Does your work team trust you?
I am reading Conscious Capitalism by John Mackey (former Co-CEO of Whole Foods Market), Raj Sisodia, and Bill George. The title caught my eye because I thought it was an oxymoron. So, I looked up the definitions of the words, conscious and capitalism. Conscious is defined as, “aware of and responding to one’s surroundings, awake”. Capitalism is defined as “an economic and political system in which a country’s trade and industry are controlled by private owners for profit”. John Mackey is a relatively conservative guy. He once lamented that “socialists are taking over”. I wondered how he could co-author a book like this. If you want the details, read the book and you’ll find out how the transforming power of open constructive dialog can change the hearts and minds of parties on both sides of a divide.
Mini spoiler alert: after a few encounters with protesters, he listened and gained a broader perspective. He is still conservative but more conscious of how the primary focus on profits could be detrimental to the environment, health, and employee morale among other things. This week’s blog will focus on how conscious leadership can build trust in the workplace.

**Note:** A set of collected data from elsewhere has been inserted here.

Relaxed surfaces of Zr25S19SeO30 (I4)

Miller indices refer to the conventional cell with roughly a = 8.0 Å, c = 30.5 Å. A slab's termination, or an adsorbate's site, needn't be the most stable one. Unless it was free, the lattice is the bulk crystal's, which may come from another functional.

A (001) slab (30 O, 19 S, 1 Se and 25 Zr atoms), relaxed in r2SCAN with the first 25 atoms held:
75
Lattice="8.0549 0 0 0 8.0549 0 0 0 28.7204" pbc="T T F"
O 4.027 0 12.42
O 6.444 0.804 12.418
O 0.804 1.611 12.418
O 3.222 2.416 12.42
O 5.639 3.222 12.42
O 0 4.027 12.42
O 2.416 4.833 12.42
O 4.833 5.639 12.42
O 7.251 6.444 12.418
O 1.611 7.251 12.418
Zr 2.415 0.807 13.678
Zr 7.248 2.415 13.678
Zr 4.027 4.027 13.675
Zr 0.807 5.639 13.678
Zr 5.639 7.248 13.678
S 0 0 14.796
S 4.834 1.61 14.794
S 1.61 3.221 14.794
S 6.445 4.834 14.794
S 3.221 6.445 14.794
S 2.418 0.806 16.435
S 7.249 2.418 16.435
S 4.027 4.027 16.432
S 0.806 5.637 16.435
S 5.637 7.249 16.435
S 0 0 7.401
S 4.832 1.612 7.402
S 1.612 3.223 7.402
S 6.443 4.832 7.402
S 3.223 6.443 7.402
Zr 2.416 0.806 8.641
Zr 7.249 2.416 8.641
Zr 4.027 4.027 8.641
Zr 0.806 5.638 8.641
Zr 5.638 7.249 8.641
O 4.027 0 9.892
O 6.444 0.805 9.891
O 0.805 1.611 9.891
O 3.222 2.416 9.893
O 5.639 3.222 9.893
O 0 4.027 9.892
O 2.416 4.833 9.893
O 4.833 5.639 9.893
O 7.25 6.444 9.891
O 1.611 7.25 9.891
Zr 0 0 11.153
Zr 4.833 1.61 11.153
Zr 1.61 3.222 11.153
Zr 6.445 4.833 11.153
Zr 3.222 6.445 11.153
Zr 0 0 17.572
Zr 4.836 1.612 17.551
Zr 1.612 3.219 17.551
Zr 6.443 4.836 17.551
Zr 3.219 6.443 17.551
O 4.027 0 18.789
O 6.443 0.804 18.815
O 0.804 1.612 18.815
O 3.221 2.419 18.789
O 5.635 3.221 18.789
O 0 4.027 18.789
O 2.419 4.834 18.789
O 4.834 5.635 18.789
O 7.251 6.443 18.815
O 1.612 7.251 18.815
Zr 2.439 0.819 20.037
Zr 7.236 2.439 20.037
Zr 0.819 5.616 20.037
Zr 5.616 7.236 20.037
Zr 4.027 4.027 20.05
S 4.788 1.62 21.275
S 1.62 3.267 21.275
S 6.435 4.788 21.275
S 3.267 6.435 21.275
Se 0 0 21.456

A (001) slab (30 O, 19 S, 1 Se and 25 Zr atoms), relaxed in r2SCAN with the first 25 atoms held:
75
Lattice="8.0549 0 0 0 8.0549 0 0 0 28.6994" pbc="T T F"
S 2.413 0.807 12.247
S 7.248 2.413 12.247
S 0.807 5.642 12.247
S 5.642 7.248 12.247
Se 4.027 4.027 12.288
S 0 0 13.903
S 4.838 1.594 13.911
S 1.594 3.217 13.911
S 6.461 4.838 13.911
S 3.217 6.461 13.911
Zr 2.416 0.805 15.025
Zr 7.25 2.416 15.025
Zr 0.805 5.639 15.025
Zr 5.639 7.25 15.025
Zr 4.027 4.027 15.081
O 4.027 0 16.292
O 6.444 0.804 16.288
O 0.804 1.61 16.288
O 3.22 2.414 16.296
O 5.641 3.22 16.296
O 0 4.027 16.292
O 2.414 4.835 16.296
O 4.835 5.641 16.296
O 7.251 6.444 16.288
O 1.61 7.251 16.288
S 0 0 7.388
S 4.837 1.611 7.392
S 1.611 3.217 7.392
S 6.444 4.837 7.392
S 3.217 6.444 7.392
Zr 2.413 0.812 8.626
Zr 7.243 2.413 8.626
Zr 4.027 4.027 8.64
Zr 0.812 5.642 8.626
Zr 5.642 7.243 8.626
O 4.027 0 9.866
O 6.446 0.798 9.872
O 0.798 1.608 9.872
O 3.218 2.413 9.874
O 5.642 3.218 9.874
O 0 4.027 9.866
O 2.413 4.837 9.874
O 4.837 5.642 9.874
O 7.257 6.446 9.872
O 1.608 7.257 9.872
Zr 0 0 11.128
Zr 4.842 1.588 11.115
Zr 1.588 3.213 11.115
Zr 6.467 4.842 11.115
Zr 3.213 6.467 11.115
Zr 0 0 17.549
Zr 4.835 1.605 17.56
Zr 1.605 3.22 17.56
Zr 6.45 4.835 17.56
Zr 3.22 6.45 17.56
O 4.027 0 18.821
O 6.444 0.804 18.818
O 0.804 1.611 18.818
O 3.222 2.416 18.82
O 5.639 3.222 18.82
O 0 4.027 18.821
O 2.416 4.833 18.82
O 4.833 5.639 18.82
O 7.251 6.444 18.818
O 1.611 7.251 18.818
Zr 2.415 0.807 20.071
Zr 7.248 2.415 20.071
Zr 4.027 4.027 20.068
Zr 0.807 5.64 20.071
Zr 5.64 7.248 20.071
S 0 0 21.308
S 4.836 1.61 21.31
S 1.61 3.219 21.31
S 6.445 4.836 21.31
S 3.219 6.445 21.31

Relaxed structures from a DFT study of O3 adsorbed on amorphous SiO2 with 4.1 Si-CH3 per nm²

They can include metastable forms and reference structures, such as a clean host or a free molecule. Learned potentials proposed many of the starting structures, and made any amorphous part.

A slab (C6H24O57Si29), relaxed in r2SCAN+rVV10 with the first 34 atoms held:
116
Lattice="12.0481 0 0 -0.1842 12.0409 0 0 0 28" pbc="T T F"
H 6.495 8.504 5
H 1.397 2.37 5.221
H 5.891 4.253 5.189
H 11.44 11.547 5.236
O 0.269 11.591 5.618
O 0.771 2.226 5.933
O 8.161 3.645 6.092
H 10.633 4.226 6.212
Si 6.606 3.958 6.436
Si 6.571 8.685 6.449
Si 0.771 0.764 6.654
O 7.192 10.182 6.744
H 2.94 4.14 6.884
Si 9.444 3.98 7.027
O 5.941 2.668 7.147
O 7.549 7.546 7.092
O 5.076 8.57 7.086
O 2.237 0.405 7.21
O 6.488 5.182 7.481
O 9.145 0.083 7.704
O 11.695 0.874 7.784
O 9.067 5.368 7.81
O 3.884 10.753 7.875
O 9.703 2.679 7.951
Si 7.654 6.183 7.968
Si 7.948 10.878 8
Si 3.326 0.06 8.346
Si 10.2 1.178 8.301
Si 4.285 9.267 8.312
O 8.806 9.659 8.647
O 2.967 8.441 8.835
O 6.863 11.426 9.101
O 5.329 9.28 9.562
O 2.308 11.819 9.685
Si 2.999 4.308 8.333
O 2.986 5.902 8.477
O 4.466 1.168 8.661
Si 5.357 2.52 8.667
O 4.374 3.754 8.971
O 1.785 3.629 9.174
O 7.33 6.453 9.528
Si 2.851 7.03 9.595
O 6.515 2.626 9.816
O 10.334 1.085 9.901
Si 9.221 9.482 10.204
O 1.426 6.81 10.342
O 10.702 10.037 10.438
O 11.704 3.278 10.578
O 4.148 7.03 10.582
Si 1.274 3.338 10.684
O 9.041 7.972 10.716
Si 7.105 11.456 10.711
O 9.018 3.142 10.821
Si 10.44 2.333 10.931
Si 4.983 8.397 10.917
Si 7.573 2.409 11.028
Si 7.703 7.083 10.966
Si 2.021 0.315 11.13
O 7.923 0.841 11.065
O 8.204 10.357 11.093
O 1.951 1.949 11.218
O 0.338 11.844 11.353
O 6.425 7.958 11.514
O 1.653 4.588 11.691
Si 11.46 10.596 11.748
O 5.884 11.225 11.745
Si 1.175 6.155 11.811
O 3.973 9.252 11.85
O 4.45 3.545 11.873
O 8.067 5.987 12.073
O 0.341 9.348 12.188
O 2.795 11.67 12.248
O 10.741 1.765 12.401
O 11.724 6.206 12.442
O 7.07 2.721 12.548
O 1.96 7.198 12.803
Si 3.385 10.311 12.931
O 10.422 11.183 12.865
O 4.057 3.103 12.979
H 10.409 4.32 13.157
H 8.939 3.439 13.293
Si 1.17 8.547 13.326
Si 5.996 11.195 13.406
Si 10.334 0.644 13.5
Si 8.575 5.835 13.626
C 9.494 4.239 13.746
H 7.092 9.074 13.718
H 8.312 10.336 13.703
O 8.771 0.951 13.847
O 6.213 0.68 13.927
Si 7.371 1.801 13.903
O 2.269 9.586 13.862
O 4.564 10.67 13.946
O 4.204 3.84 13.992
Si 11.329 6.649 14.004
O 9.735 6.951 14.004
C 7.312 10.09 14.047
O 0.065 8.043 14.388
H 6.308 5.409 14.462
H 6.74 7.108 14.612
C 7.118 6.09 14.729
H 0.376 0.709 14.768
H 9.766 3.966 14.763
H -0.039 4.392 14.835
C 11.364 0.821 15.01
H 7.293 10.108 15.14
C -0.076 5.409 15.222
H 11.223 1.798 15.475
C 7.169 2.728 15.477
H 6.157 3.134 15.531
H 0.94 5.705 15.493
H 11.11 0.055 15.745
H 7.872 3.533 15.657
H 7.363 5.947 15.783
H 11.38 5.405 16.14
H 7.267 1.997 16.284

A slab (C6H24O57Si29), relaxed in r2SCAN+rVV10 with the first 34 atoms held:
116
Lattice="12.0481 0 0 -0.1842 12.0409 0 0 0 28" pbc="T T F"
H 6.495 8.504 5
H 1.397 2.37 5.221
H 5.891 4.253 5.189
H 11.44 11.547 5.236
O 0.269 11.591 5.618
O 0.771 2.226 5.933
O 8.161 3.645 6.092
H 10.633 4.226 6.212
Si 6.606 3.958 6.436
Si 6.571 8.685 6.449
Si 0.771 0.764 6.654
O 7.192 10.182 6.744
H 2.94 4.14 6.884
Si 9.444 3.98 7.027
O 5.941 2.668 7.147
O 7.549 7.546 7.092
O 5.076 8.57 7.086
O 2.237 0.405 7.21
O 6.488 5.182 7.481
O 9.145 0.083 7.704
O 11.695 0.874 7.784
O 9.067 5.368 7.81
O 3.884 10.753 7.875
O 9.703 2.679 7.951
Si 7.654 6.183 7.968
Si 7.948 10.878 8
Si 3.326 0.06 8.346
Si 10.2 1.178 8.301
Si 4.285 9.267 8.312
O 8.806 9.659 8.647
O 2.967 8.441 8.835
O 6.863 11.426 9.101
O 5.329 9.28 9.562
O 2.308 11.819 9.685
Si 2.999 4.309 8.334
O 3.003 5.903 8.475
O 4.47 1.163 8.659
Si 5.356 2.518 8.665
O 4.363 3.741 8.987
O 1.774 3.644 9.168
O 7.332 6.456 9.527
Si 2.855 7.03 9.594
O 6.514 2.625 9.812
O 10.337 1.087 9.901
Si 9.223 9.488 10.204
O 1.429 6.802 10.337
O 10.701 10.053 10.44
O 11.71 3.273 10.585
O 4.15 7.032 10.585
Si 1.279 3.344 10.682
O 9.046 7.976 10.715
Si 7.105 11.459 10.711
O 9.019 3.145 10.816
Si 10.44 2.334 10.933
Si 4.985 8.4 10.918
Si 7.574 2.411 11.022
Si 7.709 7.088 10.964
Si 2.025 0.32 11.129
O 7.926 0.843 11.06
O 8.201 10.356 11.093
O 1.981 1.958 11.2
O 0.338 11.863 11.358
O 6.428 7.96 11.514
O 1.666 4.587 11.69
O 5.884 11.232 11.745
Si 1.18 6.153 11.81
Si 11.456 10.614 11.752
O 3.977 9.255 11.852
O 8.072 5.99 12.069
O 0.335 9.365 12.193
O 2.798 11.672 12.245
O 10.733 1.773 12.407
O 11.729 6.2 12.441
O 7.054 2.73 12.531
O 1.959 7.208 12.794
Si 3.384 10.313 12.932
O 10.412 11.198 12.865
H 10.404 4.315 13.165
H 8.93 3.44 13.292
Si 1.166 8.553 13.323
Si 5.992 11.205 13.407
Si 10.315 0.657 13.506
Si 8.576 5.838 13.623
O 3.447 2.614 13.676
C 9.486 4.239 13.749
H 7.093 9.088 13.723
H 8.311 10.352 13.704
O 8.751 0.97 13.843
O 6.196 0.691 13.926
Si 7.346 1.82 13.89
O 4.024 3.714 13.868
O 2.269 9.588 13.861
O 4.563 10.673 13.947
Si 11.333 6.644 14.003
O 9.739 6.949 14.001
C 7.311 10.106 14.05
O 2.322 2.44 14.21
H 6.304 5.419 14.442
O 0.066 8.04 14.385
H 6.736 7.12 14.591
C 7.111 6.102 14.715
H 0.344 0.676 14.794
H 9.752 3.964 14.767
H -0.037 4.386 14.833
C 11.334 0.823 15.024
H 7.294 10.125 15.142
C -0.074 5.403 15.22
H 11.22 1.811 15.475
C 7.131 2.756 15.457
H 6.131 3.192 15.481
H 0.943 5.694 15.488
H 7.85 3.543 15.653
H 11.047 0.075 15.765
H 7.345 5.961 15.771
H 11.384 5.401 16.139
H 7.188 2.027 16.27

A slab (C6H24O57Si29), relaxed in r2SCAN+rVV10 with the first 34 atoms held:
116
Lattice="12.0481 0 0 -0.1842 12.0409 0 0 0 28" pbc="T T F"
H 6.495 8.504 5
H 1.397 2.37 5.221
H 5.891 4.253 5.189
H 11.44 11.547 5.236
O 0.269 11.591 5.618
O 0.771 2.226 5.933
O 8.161 3.645 6.092
H 10.633 4.226 6.212
Si 6.606 3.958 6.436
Si 6.571 8.685 6.449
Si 0.771 0.764 6.654
O 7.192 10.182 6.744
H 2.94 4.14 6.884
Si 9.444 3.98 7.027
O 5.941 2.668 7.147
O 7.549 7.546 7.092
O 5.076 8.57 7.086
O 2.237 0.405 7.21
O 6.488 5.182 7.481
O 9.145 0.083 7.704
O 11.695 0.874 7.784
O 9.067 5.368 7.81
O 3.884 10.753 7.875
O 9.703 2.679 7.951
Si 7.654 6.183 7.968
Si 7.948 10.878 8
Si 3.326 0.06 8.346
Si 10.2 1.178 8.301
Si 4.285 9.267 8.312
O 8.806 9.659 8.647
O 2.967 8.441 8.835
O 6.863 11.426 9.101
O 5.329 9.28 9.562
O 2.308 11.819 9.685
Si 3.006 4.311 8.331
O 3.024 5.906 8.46
O 4.47 1.163 8.658
Si 5.359 2.515 8.665
O 4.365 3.737 8.99
O 1.778 3.655 9.172
O 7.332 6.457 9.527
Si 2.858 7.024 9.584
O 6.519 2.623 9.807
O 10.343 1.094 9.902
Si 9.225 9.487 10.204
O 1.426 6.764 10.309
O 10.704 10.053 10.44
O 11.712 3.283 10.591
O 4.147 7.03 10.583
Si 1.282 3.341 10.68
O 9.046 7.976 10.717
Si 7.106 11.457 10.711
O 9.018 3.144 10.823
Si 10.441 2.339 10.938
Si 4.982 8.401 10.918
Si 7.572 2.409 11.024
Si 7.705 7.09 10.964
Si 2.032 0.319 11.133
O 7.929 0.842 11.057
O 8.205 10.357 11.092
O 1.98 1.96 11.21
O 0.345 11.86 11.363
O 6.425 7.962 11.512
O 1.681 4.582 11.702
O 5.888 11.224 11.744
Si 1.19 6.158 11.803
O 3.972 9.258 11.844
Si 11.451 10.62 11.755
O 8.062 5.991 12.071
O 0.313 9.367 12.216
O 2.806 11.673 12.246
O 10.745 1.78 12.412
O 11.736 6.197 12.431
O 7.036 2.727 12.525
O 1.979 7.243 12.732
Si 3.393 10.315 12.933
O 10.403 11.21 12.859
H 10.373 4.316 13.149
H 8.896 3.443 13.301
Si 1.183 8.555 13.315
Si 6.003 11.195 13.408
Si 10.306 0.665 13.508
H 2.603 3.829 13.451
Si 8.557 5.835 13.628
C 9.466 4.237 13.748
H 7.12 9.083 13.708
H 8.327 10.357 13.709
O 8.744 0.986 13.833
O 6.201 0.678 13.924
Si 7.331 1.822 13.891
O 2.271 9.596 13.86
O 4.577 10.653 13.947
H 0.476 3.477 13.994
Si 11.306 6.676 13.956
O 9.725 6.96 13.99
C 7.327 10.1 14.046
O 2.509 3.622 14.391
O 0.104 7.996 14.381
H 6.291 5.44 14.484
H 6.733 7.141 14.591
C 1.197 3.846 14.735
C 7.106 6.123 14.728
H 0.326 0.738 14.823
H 9.76 3.973 14.761
O 1.054 5.277 14.834
C 11.305 0.812 15.041
O 11.662 5.497 15.067
H 7.302 10.108 15.138
H 11.12 1.762 15.545
C 7.104 2.761 15.452
H 6.084 3.15 15.486
H 7.794 3.578 15.634
H 11.054 0.007 15.735
H 1.01 3.405 15.717
H 7.356 6.001 15.783
H 7.2 2.042 16.27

We all know that building trust takes time. Simply asking or demanding that others trust you won’t do it. Trust is emotional and relational. It starts with actively listening because people want to be heard whether you agree with them or not. Clear your mind and be fully present. If you have a major difference of opinion, pause and reflect on what was said. Paraphrase what was said. Respond at the moment or wait until you can give a thoughtful empathetic response. Be authentic, honest, and transparent. Be vulnerable, you don’t know everything. Yet be courageous. Engage in small talk to learn more about team members’ interests. Under promise and over-deliver. Your word is your bond. Allow others to learn from their mistakes as well as admit yours. Nip gossip in the bud. Don’t allow team members to make negative comments about a person who is not present. They will think you condone it. Finally, pay employees equitably and allow them to benefit from the success of the organization if profit sharing is an option. The absolute best way to build trust is to be trustworthy. It starts at the top.
What are you doing to sustain trust among supervisors, peers, and subordinates?